→ EXERCISE DESCRIPTION:
From the first entry to the last, copy each one exactly.

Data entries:
--- START ---
Relaxed structures: TaW4Mo3

One point defect at a time was put into TaW4Mo3: Mo-on-Ta antisite; W vacancy (next to 4 Mo and 4 Ta). The perfect cell has 32 atoms. Its lattice was held, and the atoms relaxed.

A neutral Mo-on-Ta antisite in TaW4Mo3 (Pmmm), 32-atom cell, relaxed in r2SCAN:
{"group": "Fmmm", "cell": {"a": 8.986, "b": 12.701, "c": 17.96}, "sites": [["Mo", "4a", 0, 0, 0], ["Mo", "8c", 0, 0.25, 0.25], ["Mo", "8i", 0, 0, 0.2498], ["Mo", "16j", 0.25, 0.25, 0.1255], ["Mo", "16n", 0.2498, 0, 0.1257], ["Ta", "4b", 0, 0, 0.5], ["Ta", "8h", 0, 0.2498, 0.5], ["W", "16k", 0.25, 0.125, 0.25], ["W", "16m", 0, 0.124, 0.1265], ["W", "16m", 0, 0.1253, 0.3729], ["W", "16o", 0.2479, 0.1242, 0]]}

A neutral Mo-on-Ta antisite in TaW4Mo3 (Pmmm), 32-atom cell, relaxed in PBEsol:
{"group": "Fmmm", "cell": {"a": 8.937, "b": 12.632, "c": 17.856}, "sites": [["Mo", "4a", 0, 0, 0], ["Mo", "8c", 0, 0.25, 0.25], ["Mo", "8i", 0, 0, 0.2499], ["Mo", "16j", 0.25, 0.25, 0.1256], ["Mo", "16n", 0.2497, 0, 0.1257], ["Ta", "4b", 0, 0, 0.5], ["Ta", "8h", 0, 0.2499, 0.5], ["W", "16k", 0.25, 0.125, 0.25], ["W", "16m", 0, 0.1241, 0.1264], ["W", "16m", 0, 0.1253, 0.373], ["W", "16o", 0.248, 0.1243, 0]]}

A neutral W vacancy (next to 4 Mo and 4 Ta) in TaW4Mo3 (Pmmm), 32-atom cell, relaxed in r2SCAN:
{"group": "Fmmm", "cell": {"a": 8.986, "b": 12.701, "c": 17.96}, "sites": [["Mo", "16k", 0.25, 0.1254, 0.25], ["Mo", "16m", 0, 0.1245, 0.3745], ["Mo", "16m", 0, 0.125, 0.1248], ["Ta", "16o", 0.2437, 0.1229, 0], ["W", "4b", 0, 0, 0.5], ["W", "8c", 0, 0.25, 0.25], ["W", "8h", 0, 0.2495, 0.5], ["W", "8i", 0, 0, 0.2501], ["W", "16j", 0.25, 0.25, 0.1268], ["W", "16n", 0.2483, 0, 0.1279]]}

A neutral W vacancy (next to 4 Mo and 4 Ta) in TaW4Mo3 (Pmmm), 32-atom cell, relaxed in PBEsol:
{"group": "Fmmm", "cell": {"a": 8.937, "b": 12.632, "c": 17.856}, "sites": [["Mo", "16k", 0.25, 0.1254, 0.25], ["Mo", "16m", 0, 0.1244, 0.3744], ["Mo", "16m", 0, 0.1249, 0.1248], ["Ta", "16o", 0.2436, 0.1229, 0], ["W", "4b", 0, 0, 0.5], ["W", "8c", 0, 0.25, 0.25], ["W", "8h", 0, 0.2491, 0.5], ["W", "8i", 0, 0, 0.25], ["W", "16j", 0.25, 0.25, 0.1267], ["W", "16n", 0.2483, 0, 0.1278]]}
--- END ---
→ PROBLEM SOLUTION:
Relaxed structures: TaW4Mo3

One point defect at a time was put into TaW4Mo3: Mo-on-Ta antisite; W vacancy (next to 4 Mo and 4 Ta). The perfect cell has 32 atoms. Its lattice was held, and the atoms relaxed.

A neutral Mo-on-Ta antisite in TaW4Mo3 (Pmmm), 32-atom cell, relaxed in r2SCAN:
{"group": "Fmmm", "cell": {"a": 8.986, "b": 12.701, "c": 17.96}, "sites": [["Mo", "4a", 0, 0, 0], ["Mo", "8c", 0, 0.25, 0.25], ["Mo", "8i", 0, 0, 0.2498], ["Mo", "16j", 0.25, 0.25, 0.1255], ["Mo", "16n", 0.2498, 0, 0.1257], ["Ta", "4b", 0, 0, 0.5], ["Ta", "8h", 0, 0.2498, 0.5], ["W", "16k", 0.25, 0.125, 0.25], ["W", "16m", 0, 0.124, 0.1265], ["W", "16m", 0, 0.1253, 0.3729], ["W", "16o", 0.2479, 0.1242, 0]]}

A neutral Mo-on-Ta antisite in TaW4Mo3 (Pmmm), 32-atom cell, relaxed in PBEsol:
{"group": "Fmmm", "cell": {"a": 8.937, "b": 12.632, "c": 17.856}, "sites": [["Mo", "4a", 0, 0, 0], ["Mo", "8c", 0, 0.25, 0.25], ["Mo", "8i", 0, 0, 0.2499], ["Mo", "16j", 0.25, 0.25, 0.1256], ["Mo", "16n", 0.2497, 0, 0.1257], ["Ta", "4b", 0, 0, 0.5], ["Ta", "8h", 0, 0.2499, 0.5], ["W", "16k", 0.25, 0.125, 0.25], ["W", "16m", 0, 0.1241, 0.1264], ["W", "16m", 0, 0.1253, 0.373], ["W", "16o", 0.248, 0.1243, 0]]}

A neutral W vacancy (next to 4 Mo and 4 Ta) in TaW4Mo3 (Pmmm), 32-atom cell, relaxed in r2SCAN:
{"group": "Fmmm", "cell": {"a": 8.986, "b": 12.701, "c": 17.96}, "sites": [["Mo", "16k", 0.25, 0.1254, 0.25], ["Mo", "16m", 0, 0.1245, 0.3745], ["Mo", "16m", 0, 0.125, 0.1248], ["Ta", "16o", 0.2437, 0.1229, 0], ["W", "4b", 0, 0, 0.5], ["W", "8c", 0, 0.25, 0.25], ["W", "8h", 0, 0.2495, 0.5], ["W", "8i", 0, 0, 0.2501], ["W", "16j", 0.25, 0.25, 0.1268], ["W", "16n", 0.2483, 0, 0.1279]]}

A neutral W vacancy (next to 4 Mo and 4 Ta) in TaW4Mo3 (Pmmm), 32-atom cell, relaxed in PBEsol:
{"group": "Fmmm", "cell": {"a": 8.937, "b": 12.632, "c": 17.856}, "sites": [["Mo", "16k", 0.25, 0.1254, 0.25], ["Mo", "16m", 0, 0.1244, 0.3744], ["Mo", "16m", 0, 0.1249, 0.1248], ["Ta", "16o", 0.2436, 0.1229, 0], ["W", "4b", 0, 0, 0.5], ["W", "8c", 0, 0.25, 0.25], ["W", "8h", 0, 0.2491, 0.5], ["W", "8i", 0, 0, 0.25], ["W", "16j", 0.25, 0.25, 0.1267], ["W", "16n", 0.2483, 0, 0.1278]]}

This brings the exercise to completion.